Key Highlights
- USD/JPY started a fresh decline from the 134.50 zone.
- A major bearish trend line is forming with resistance near 134.50 on the 4-hours chart.
- EUR/USD could attempt a fresh increase above the 1.0650 and 1.0680 resistance levels.
- Gold price is still aiming a clear move above the $1,825 resistance zone.
USD/JPY Technical Analysis
The US Dollar attempted a recovery wave above the 133.50 resistance against the Japanese Yen. USD/JPY even climbed above the 134.00 resistance zone.
Looking at the 4-hours chart, the pair clearly struggled to clear a major resistance zone near the 134.50 level. The pair formed a high near the 134.50 and recently started a fresh decline.
There was a move below the 133.50 support zone. The pair even spiked below the 50% Fib retracement level of the upward move from the 130.56 swing low to 134.50 high. It is now trading well below 133.20 level, the 100 simple moving average (red, 4-hours), and the 200 simple moving average (green, 4-hours).
On the downside, there is a key support at 132.00. It is near the 61.8% Fib retracement level of the upward move from the 130.56 swing low to 134.50 high.
A downside break below the 132.00 zone might spark a major decline. The next major support sits near the 130.50 level. Any more losses might open the doors for a move towards the 130.00 support zone.

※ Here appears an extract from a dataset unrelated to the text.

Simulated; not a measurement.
{"material": "amorphous N₅₃Si₄₂O₅ at 2.909 g/cm³", "nominal_atomic_percent": {"N": 53.0, "O": 5.0, "Si": 42.0}, "how_its_cells_were_made": "Learned potentials (NEPs) cooled 6 melts of about 100 atoms (starting temperature 4700 to 5700 K) at 33 to 40 K/ps, at the stated density. Of several coolings of each, the amorphous one of lowest energy was annealed by the learned potential PET-MAD. The amorphous ones were 1 from NEP89 and 5 from the NEP fitted to PBEsol. VASP, in r²SCAN+rVV10 without spin, then relaxed each glass's atoms at 0 K. Springs hindered gas molecules from forming while it was hot. The density is an input. So fast a quench leaves far more dangling bonds than a real film has, and the composition may really crystallise or unmix.", "cells": 6, "density": {"method": "It's an input.", "g_per_cm3": 2.91}, "pressure": {"method": "The static pressure at that density, in r²SCAN+rVV10 by our DFT code.", "known_error": "It was within 1.5 GPa of VASP's in 19 films. It depends on the quench, and isn't a prediction of a deposited film's stress.", "gpa": -6.8}, "thermal_conductivity": {"method": "Calculated by the harmonic theory of Allen and Feldman, in r²SCAN+rVV10 without spin, by our plane-wave PAW DFT code. That relaxed each cell's atoms again at its volume, to 0.003 eV/Å, and found its force constants by perturbation theory, at 500 eV and the k-point (¼, ¼, ¼). They were interpolated to 4×4×4 wavevectors, with the long-ranged forces of the Born charges. Those forces are left out in cells 1 and 5, where the filled and empty levels at that k-point, which may be a defect's, lie within 0.5 eV, and the levels there are smeared by 0.05 eV. A mode's diffusivity sums its couplings to the others by the heat flux, and we gave that sum's delta function a Gaussian's standard deviation of 1.8 to 1.9 meV, which is four spacings of the lower half of the modes. The modes have Bose–Einstein statistics, and the structure is frozen at every temperature. Anharmonicity, the long free paths of sound waves, any electrons' heat and a film's interfaces are left out.", "known_error": "It failed its check, and can read far too low. For 17 films of silicon nitride, silicon and carbon at room temperature, it gave a median 0.7 of the measured value, and 0.4 to 1.0 for eight in ten. It told them apart no better than one constant does. Hydrogenated silicon came out at a third of the measured value, and a bulk diamond-like carbon at under a tenth. Three carbon films read 0.8 to 1.5 at room temperature, and 0.4 to 0.9 at 100 K.", "numerical_tests": "In tests on ten networks' cells, more k-points moved the value at 300 K by 1% or less, and the Born charges' forces by up to 3%. Twice the atoms raised silicon's by 11%. VASP's force constants, with our own sum, agreed within about 1% in one cell.", "cautions": ["Some of these results are doubtful; see the notes after them."], "at_300_k_w_per_m_k": 1.38, "its_standard_error_over_the_cells": 0.02, "by_cell_at_300_k_w_per_m_k": {"1": 1.3, "2": 1.45, "3": 1.33, "4": 1.4, "5": 1.38, "6": 1.4}, "thermal_diffusivity_at_300_k_mm2_per_s": 0.673, "by_temperature_w_per_m_k": {"100 K": 0.493, "150 K": 0.81, "200 K": 1.06, "250 K": 1.24, "300 K": 1.38, "400 K": 1.56, "500 K": 1.67, "600 K": 1.74}, "notes_on_the_results": {"cautions": ["In cell 6, halving or doubling the Gaussian changes the value at 300 K by 10%.", "In every cell, halving or doubling the Gaussian changes the value at 100 K by 15 to 24%."]}}, "minimum_thermal_conductivity": {"method": "Cahill and Pohl's formula, for comparison, with the speeds of sound from Voigt's averages of VASP's r²SCAN+rVV10 elastic constants. For those a learned potential proposed how the ions follow a strain.", "known_error": "For 17 films, the value at 300 K was a median 0.75 of the measured one, and 0.55 to 1.5 for eight in ten. It told them apart no better than one constant does.", "longitudinal_and_transverse_speeds_km_per_s": [9.72, 5.8], "at_300_k_w_per_m_k": 1.6, "at_high_temperature_w_per_m_k": 2.3}, "thermodynamics": {"method": "Our harmonic sums over the same r²SCAN+rVV10 modes of our DFT code, at constant volume.", "known_error": "They weren't checked against measurements. They leave out anharmonicity, expansion, the glass transition and the configurational entropy.", "heat_capacity_j_per_g_k": {"100 K": 0.16, "150 K": 0.316, "200 K": 0.464, "250 K": 0.595, "300 K": 0.705, "400 K": 0.867, "500 K": 0.972, "600 K": 1.04}, "vibrational_entropy_at_300_k_j_per_k_and_mole_of_atoms": 10.2, "zero_point_energy_mev_per_atom": 108.0}, "vibrations": {"method": "Our sums over the same harmonic r²SCAN+rVV10 modes and Allen–Feldman diffusivities of our DFT code, with the cells pooled. A participation ratio is 1 where all atoms share a mode's energy equally.", "known_error": "They weren't checked against measurements. In four cells of various glasses, VASP's wavenumbers agreed within about 5 cm⁻¹ (root mean square). So small a cell describes the lowest band poorly, and overstates a localised mode's participation ratio.", "columns": ["per cent of the modes", "their mean diffusivity in mm²/s", "per cent of the conductivity at 300 K", "their mean participation ratio at Γ", "per cent of the infrared intensity at Γ, by the Born charges of cells 2, 3, 4 and 6"], "by_wavenumber_per_cm": {"0 to 100": [0.8, 3.301, 6.9, 0.12, 0.2], "100 to 200": [6.4, 1.197, 19.1, 0.47, 0.4], "200 to 300": [11.5, 0.816, 21.9, 0.5, 0.9], "300 to 400": [14.1, 0.722, 21.3, 0.5, 2.6], "400 to 500": [12.7, 0.598, 13.9, 0.48, 7.2], "500 to 600": [9.3, 0.505, 7.1, 0.46, 6.1], "600 to 700": [9.6, 0.352, 4.2, 0.39, 10.4], "700 to 800": [9.9, 0.229, 2.3, 0.28, 22.7], "800 to 900": [9.7, 0.217, 1.6, 0.26, 24.5], "900 to 1000": [7.7, 0.217, 1.0, 0.2, 13.9], "1000 to 1100": [5.6, 0.223, 0.5, 0.16, 7.8], "1100 to 1200": [2.0, 0.121, 0.1, 0.05, 2.3], "1200 to 1300": [0.5, 0.035, 0.0, 0.02, 1.0], "1300 to 1400": [0.1, 0.025, 0.0, 0.02, 0.3]}}, "dielectric_response": {"method": "Perturbation theory in r²SCAN+rVV10 by our DFT code, on a shifted 2×2×2 mesh, with the ions' part from the harmonic modes at Γ. One soft mode can dominate that part in a cell, so these are medians over cells 2, 3, 4 and 6.", "known_error": "These weren't checked against measurements, and defect levels in a quenched cell's gap can inflate them. In 16 cells the electronic constant was a median 7% above that of a method in VASP, and the static one 11%.", "electronic_dielectric_constant": 4.01, "static_dielectric_constant": 8.42, "mean_born_charges_e": {"N": -2.43, "O": -2.02, "Si": 3.29}}, "run_times": ["r²SCAN+rVV10 relaxation, perturbation theory and Allen–Feldman sums in our DFT code, 2 runs (98 atoms): 610 to 628 s each on 16 vCPUs (AMD EPYC).", "r²SCAN+rVV10 relaxation, perturbation theory with a field and Allen–Feldman sums in our DFT code, 4 runs (98 to 102 atoms): 401 to 611 s each on 16 vCPUs (AMD EPYC)."]}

On the upside, an initial resistance is near the 133.80 level. The next major resistance may perhaps be near 134.50. There is also a major bearish trend line forming with resistance near 134.50 on the same chart.
A clear move above the 134.50 resistance might start a steady increase. In the stated case, USD/JPY may perhaps rise towards the 136.00 level.
Looking at gold price, the bulls may soon attempt another increase above the main resistance zone near the $1,825 level.
Economic Releases
- Chicago Purchasing Manager’s Index for Dec 2022 – Forecast 41.3, versus 37.2 previous.